GOP rebuts Dems' tax roadshow

MAY 12, 2010

By STEVEN GREENHUT

At a press conference at the Capitol this morning marking a 50-day countdown until the end of the state’s fiscal year, Assembly Republicans made it clear that they will not accept any new taxes in order to close the state’s nearly $20 billion budget gap. Assembly Republican Leader Martin Garrick of Carlsbad noted that Assembly Democrats “have orchestrated a roadshow calling  for higher taxes and for doing away with the two-thirds vote requirement.”

The Republicans pointed to the more than dozen tax-raising measures Democrats have introduced this year and noted that California has the highest sales tax rate in the United States, the highest gas taxes in the country and the second highest income tax rate.
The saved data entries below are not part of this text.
Sc 7.267 3.406 17.858
O 2.351 4.14 18.677
O 3.899 7.732 18.847
Al 3.046 5.831 18.984
Al 5.456 8.867 19.067
O 7.095 9.934 19.114
Al 9.22 5.056 19.24
O 8.178 2.265 19.324
O 7.448 4.827 19.434
O 6.597 7.471 19.496
O 9.708 8.394 19.519
O 10.371 3.795 19.818
O 1.861 6.901 19.845
Al 8.046 8.525 19.776
Al 7.315 0.932 20.04
O 0.686 1.525 19.996
Al 1.676 3.131 19.984
Al 6.084 5.829 19.951
O 4.274 5.587 20.326
Al 3.19 8.207 20.445
Al 9.608 2.172 20.468
Al 0.287 7.444 20.451
O 9.778 5.983 20.651
O 4.729 9.285 20.679
O 1.952 9.428 20.836
O 5.825 1.194 20.894
O 2.881 1.913 20.862
Al 1.637 0.612 21.125
O 8.749 0.633 21.098
O 1.913 4.398 21.399
Al 4.457 2.009 21.578
Al 0.135 4.667 21.571
O 7.803 8.607 21.553
O 6.423 5.858 21.776
Al 3.503 5.021 21.891
O 10.101 2.988 22.045
O 4.775 3.668 22.085
O 3.108 7.647 22.129
Al 5.426 10.044 22.183
O 0.425 7.641 22.278
Al 6.845 7.444 22.467
Al 8.554 10.05 22.503
Al 1.743 8.808 22.64
Al 6.294 4.366 22.748
O 1.052 0.105 22.793
O 7.649 3.249 22.829
O 6.924 0.097 23.013
O 4.394 0.891 22.998
O 5.467 8.387 23.055
O 10.013 5.222 23.207
Al 9.685 7 23.489
Al 7.448 1.645 23.637
Al 9.414 3.523 23.58
O 3.598 5.66 23.557
O 9.307 8.941 23.623
Al 3.991 7.5 23.713
O 9.112 1.121 23.766
O 7.786 6.835 23.838
Al 0.315 0.849 24.298
O 2.682 8.732 24.29
O 5.946 4.669 24.458
Al 4.693 1.599 24.648
O 0.416 2.763 24.724
O 6.34 2.167 24.854
O 3.67 3.118 24.908
O 2.019 0.908 25.12
Al 4.304 5.08 25.12
O 8.686 3.73 25.232
O 4.968 6.926 25.204
O 10.182 7.271 25.245
Al 6.773 7.008 25.344
Al 9.325 8.856 25.337
Al 2.102 2.621 25.505
Al 2.944 9.967 25.514
O 4.591 0.1 25.628
Al 6.995 3.937 25.679
O 10.285 10.278 25.788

Furthermore, Garrick said, the state has a 12.6 percent unemployment rate and passed $12.5 billion in tax increases last year. He called for more business friendly approaches.

“The only limitation for Democrats on taxes they want to raise seems to be their imagination,” said Assemblyman Jim Nielson of Gerber. Nielson said Republicans want new tax revenue — but from the creation of good-paying jobs, not through job-stifling tax hikes. Assemblyman Dan Logue of Linda explained that Democrats have killed in committee every one of the Republicans’ job package — including bills that would provide manufacturing tax exemptions, education tax credits, research and development tax credits and that require an economic impact analysis of every new proposed regulation.
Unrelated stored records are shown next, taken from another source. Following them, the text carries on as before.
W 3.113 11.182 10.455
W 2.482 1.057 12.596
W 10.227 1.596 12.646
W 7.562 3.255 12.64
W 7.373 5.958 12.583
W 2.126 6.56 12.599
W -3.133 7.126 12.566
W 4.452 10.29 12.564
W 7.877 0.507 12.702
W -0.131 2.81 12.733
W 2.285 3.786 12.686
W 10 4.362 12.681
W 4.914 4.949 12.714
W -0.418 5.447 12.733
W 4.672 7.631 12.683
W -0.592 8.187 12.675
W 7.121 8.642 12.712
W 1.914 9.27 12.672
W -3.278 9.784 12.651
W -0.854 10.881 12.662
W 4.966 2.097 12.81
W 6.907 11.401 12.819
O 12.056 1.49 14.123
O 4.084 3.714 14.146
O -4.028 11.027 14.126
O 7.511 1.905 14.247
O 4.545 6.381 14.348
F -0.464 6.9 14.336
O 1.5 10.661 14.292
O -0.541 4.127 14.374
C 2.357 5.322 14.639
C 3.166 6.547 14.635
C 0.123 10.707 14.644
C 5.495 0.584 14.693
C 10.751 1.604 14.711
C 6.157 1.907 14.682
C 10.266 2.974 14.692
C 2.802 3.929 14.747
C -1.927 4.236 14.704
C -5.309 10.717 14.809
C 7.355 9.256 14.934
H 6.274 9.072 14.996
H 9.314 3.044 15.21
H 1.415 5.45 15.168
H 4.612 0.567 15.329
H 4.727 11.11 15.537
H 6.4 6.928 15.609
H 3.393 8.479 15.558
H 0.093 8.762 15.558
H 6.295 3.789 15.715
C 10.409 0.656 15.808
H 2.756 2.071 15.803
H -1.893 6.141 15.756
C 2.963 7.499 15.783
C 8.017 8.334 15.774
C -0.229 9.781 15.764
H 9.326 0.657 15.939
C 6.05 2.744 15.928
C -2.166 5.101 15.914
H 7.995 6.207 15.948
H -1.307 9.769 15.906
H 0.585 1.093 15.956
C 2.507 3.122 15.963
H 1.901 7.627 15.992
C 0.666 0.018 16.105
C 7.338 7.056 16.147
H 1.439 3.189 16.173
H 9.722 5.054 16.197
O -3.756 8.569 16.265
H 5.053 2.702 16.356
H 6.757 2.362 16.672
H 3.445 7.104 16.685
H 0.236 10.111 16.7
H 6.787 11.155 16.725
H -4.4 11.273 16.658
H 10.881 0.928 16.757
H 3.049 3.492 16.84
H -1.582 4.721 16.761
H 7.152 7.064 17.225
F -1.377 7.886 17.565
F -2.506 10.264 17.946
Mo -3.051 8.494 18.152
F 9.347 6.715 18.263
F 8.155 9.042 18.628
F -2.533 8.484 19.93

A slab (C20F6H28MoO8W84, net moment 0.6 μB), relaxed in r2SCAN+rVV10 with the first 42 atoms held:
147
Lattice="12.9382 0 0 -5.9863 11.47 0 0 0 27.5" pbc="T T F"
W 3.862 0.273 6
W 11.586 0.819 6
W 6.373 1.365 6
W 1.159 1.912 6
W 8.883 2.458 6
W 3.669 3.004 6
W -1.545 3.55 6
W 6.179 4.096 6
W 0.965 4.643 6
W 8.69 5.189 6
W 3.476 5.735 6
W -1.738 6.281 6
W 5.986 6.827 6
W 0.772 7.374 6
W 8.497 7.92 6
W 3.283 8.466 6
W -1.931 9.012 6
W 5.793 9.558 6
W 0.579 10.104 6
W -4.635 10.651 6
W 3.09 11.197 6
W 0 0 8.235
W 7.724 0.546 8.235
W 2.51 1.092 8.235
W 10.235 1.639 8.235
W 5.021 2.185 8.235
W -0.193 2.731 8.235
W 7.531 3.277 8.235
W 2.317 3.823 8.235
W 10.042 4.37 8.235
W 4.828 4.916 8.235
W -0.386 5.462 8.235
W 7.338 6.008 8.235
W 2.124 6.554 8.235
W -3.09 7.101 8.235
W 4.635 7.647 8.235
W -0.579 8.193 8.235
W 7.145 8.739 8.235
W 1.931 9.285 8.235
W -3.283 9.832 8.235
W 4.441 10.378 8.235
W -0.772 10.924 8.235
W 11.601 0.839 10.437
W 8.662 5.185 10.43
W 3.273 8.445 10.447
W -1.917 9.014 10.446
W 3.108 11.185 10.445
W 3.841 0.28 10.469
W 6.365 1.343 10.512
W 1.157 1.91 10.494
W 8.856 2.463 10.454
W 3.657 2.995 10.481
W -1.537 3.551 10.498
W 6.161 4.06 10.483
W 0.943 4.64 10.472
W 3.48 5.705 10.506
W -1.749 6.281 10.482
W 5.99 6.839 10.481
W 0.74 7.37 10.459
W 8.504 7.929 10.475
W 5.791 9.557 10.457
W 0.589 10.102 10.49
W -4.644 10.639 10.495
W 4.441 10.273 12.539
W 10.212 1.603 12.623
W 7.554 3.26 12.629
W 7.374 5.972 12.576
W 2.123 6.556 12.58
W -3.123 7.12 12.575
W -3.25 9.779 12.65
W 7.876 0.514 12.68
W 2.525 1.009 12.65
W -0.159 2.813 12.733
W 2.279 3.758 12.727
W 10.002 4.367 12.667
W 4.932 4.941 12.71
W -0.424 5.445 12.739
W 4.686 7.625 12.666
W -0.57 8.184 12.67
W 1.919 9.266 12.653
W -0.801 10.872 12.651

Nielson called not only for cut backs in the size of government but in the amount of government authority. He pointed to the California Air Resources Board as an agency that is out of control and “regulates by fiat, by memo.” Logue said that Democratic job-growth proposals were the equivalent of breaking every window in Sacramento and then paying people to fix them — a reference to economist Frederic Bastiat’s parable of the broken window. He accused Democrats of fighting over the shrinking piece of pie rather than attempting to expand the pie. Republicans focused on state job losses and on the state’s ranking by CEOs as the worst place in the country to do business — it ranked even lower than in a recent study than the District of Columbia and Puerto Rico, they said.

Assembly members referred to the new business mantra: ABC (Anywhere But California) and focused on the need to create a better business climate in order to jump-start the economy.

Nielson complained about Democratic bias in their hearings — those testifying are usually biased toward the idea that government ought to spend more.

Garrick deflected questions about specific cuts and said that Republicans will be more specific after the May budget revise is released later this week. He agreed that the state is going to face a “challenging budget battle.”

The Democrats clearly are pushing for new taxes as the solution to the state’s budget problem and Republicans have put those off the table.

No doubt, the two sides have staked out their positions and the coming budget battles should be contentious.